__Task description__: The response should hold each line from the entries below where "monovacancy" is found.

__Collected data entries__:

========

DFT results

## BaS3 (010) (Aea2), 8.6 Å thick
r2SCAN+D4 results
electron affinity: 3.08 eV

## Heusler ZrNi2Ga
r2SCAN+SOC results
volume: 13.9 Å³ per atom
measured: volume = 14.21 Å³/atom (diffraction)

## YAuAgAl (F-43m), neutral Y-on-Au antisite defect, 32-atom cell, μi = μi(pure element)
LDA results
remark: doubtful: it includes the strain energy of another functional's geometry
formation energy: 1.68 eV

## EuPdGe3 (100) (I4mm), 4.4 Å thick
r2SCAN results
work function: 4.25 eV

## Mg2Ni3In3 (P63/mcm), neutral Mg interstitial, 32-atom cell
PBEsol+DMFT results
largest lasting moment of a d shell in the paramagnet: 0.035 μB
largest instantaneous moment of a d shell: 0.911 μB

## Ca2RhN2 (I4/mmm), neutral H interstitial, 25-atom cell, from the pure elements
PET-MAD-S 1.6 (machine-learned potential) results
formation energy: -0.15 eV

## MgHfAs2 (R3m), Se-for-As substitution (site 1 of 2), sublattice concentration 1/32
r2SCAN+D3(BJ) results
density of states within about 0.4 eV of the Fermi level: 0.211 states/eV per atom

## MoSn2 (I4/mcm), neutral Mo monovacancy, 24 atoms per supercell
PBEsol results
density of states within about 0.4 eV of the Fermi level: 0.597 states/eV per atom

## Zr3Pt4Sb4 (I-42m), neutral Sb-on-Zr antisite defect (site 1 of 2), 33 atoms per supercell
r2SCAN results
mean outward shift of the defect site's first shell of neighbours: -0.007 Å
largest shift of a host atom: 0.129 Å

## Pt3Ag (I4/mmm)
BEEF-vdW results
density of states within about 0.4 eV of the Fermi level: 1.148 states/eV per atom

## Hf5Si3 (P6_3/mcm), Zr-for-Hf substitution (15-fold site), with 10% zirconium
LAK results
density of states within about 0.4 eV of the Fermi level: 0.448 states/eV per atom

## Co2PdNi6 (C2/m), neutral Pd-on-Ni antisite defect (next to 3 Co and 9 Ni), 36 atoms per supercell
r2SCAN+rVV10 results
density of states within about 0.4 eV of the Fermi level: 1.021 states/eV per atom
spin polarisation near the Fermi level: -73.00 %
net spin moment of the cell: 33.92 μB
largest spin moment on one atom: 2.050 μB

## LiCa2NSe (P4/mmm), C substituting for N, 1 in 8
r2SCAN results
lattice constant a: 4.810 Å
lattice constant c: 4.025 Å
mean distance from the doped site to its 2 nearest neighbours: 2.101 Å
change in volume per atom: 1.041 %

## Ta5Nb2MoC8 (C2/m), neutral Nb-on-Ta antisite defect (site 2 of 4), 32-atom cell, μi = μi(pure element)
PBEsol results
formation energy: 0.09 eV

## Ca2IrB (R3m), neutral B monovacancy, 28 atoms per supercell
r2SCAN results
mean outward shift of the defect site's first shell of neighbours: 0.016 Å
largest shift of a host atom: 0.135 Å

## SnGeO4 (100) (Pmmm), 7.6 Å thick
r2SCAN results
ionization potential: 6.81 eV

========

__Answer section__:
## MoSn2 (I4/mcm), neutral Mo monovacancy, 24 atoms per supercell
## Ca2IrB (R3m), neutral B monovacancy, 28 atoms per supercell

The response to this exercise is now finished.